→ Activity
Consult the commit message on lowering hlfir.product, found below, and answer these questions.
(a) Who is listed as the author?
(b) What date and time does the "Date:" line give?
(c) The shared code for lowering which two operations is said to have been moved?

→ Text provided
[flang-commits] [flang] 7c57195 - [flang][hlfir] lower hlfir.product into fir runtime call
Jacob Crawley via flang-commits
flang-commits at lists.llvm.org
Thu May 4 04:24:17 PDT 2023
Author: Jacob Crawley
Date: 2023-05-04T11:23:38Z
New Revision: 7c57195c49c7847bd2fcab2a91dcdea178b60d42
URL: https://github.com/llvm/llvm-project/commit/7c57195c49c7847bd2fcab2a91dcdea178b60d42
DIFF: https://github.com/llvm/llvm-project/commit/7c57195c49c7847bd2fcab2a91dcdea178b60d42.diff
LOG: [flang][hlfir] lower hlfir.product into fir runtime call
The shared code for lowering the sum and product operations in
flang/lib/Optimizer/HLFIR/Transforms/LowerHLFIRIntrinsics.cpp have
been moved into a new class HlfirReductionIntrinsicConverion.

→ The data

Calculations on the (110) surface of CoNiAs [F-43m] (7.6 Å film) with PBEsol yield a density of states N(E) averaged over approximately EF ± 0.2 eV of 0.876 states/eV per atom.
Calculations on the (110) surface of RhZnSb [F-43m] (8.6 Å film) with PBEsol yield a density of states N(E) averaged over approximately EF ± 0.2 eV of 0.599 states/eV per atom.
With LDA, we obtain for V4W3Mn(110) [No. 123] (10.6 Å thick film) a density of states N(E) averaged over approximately EF ± 0.2 eV of 0.842 states/eV per atom.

→ Finished task
(a) Jacob Crawley
(b) 2023-05-04T11:23:38Z
(c) The sum and product operations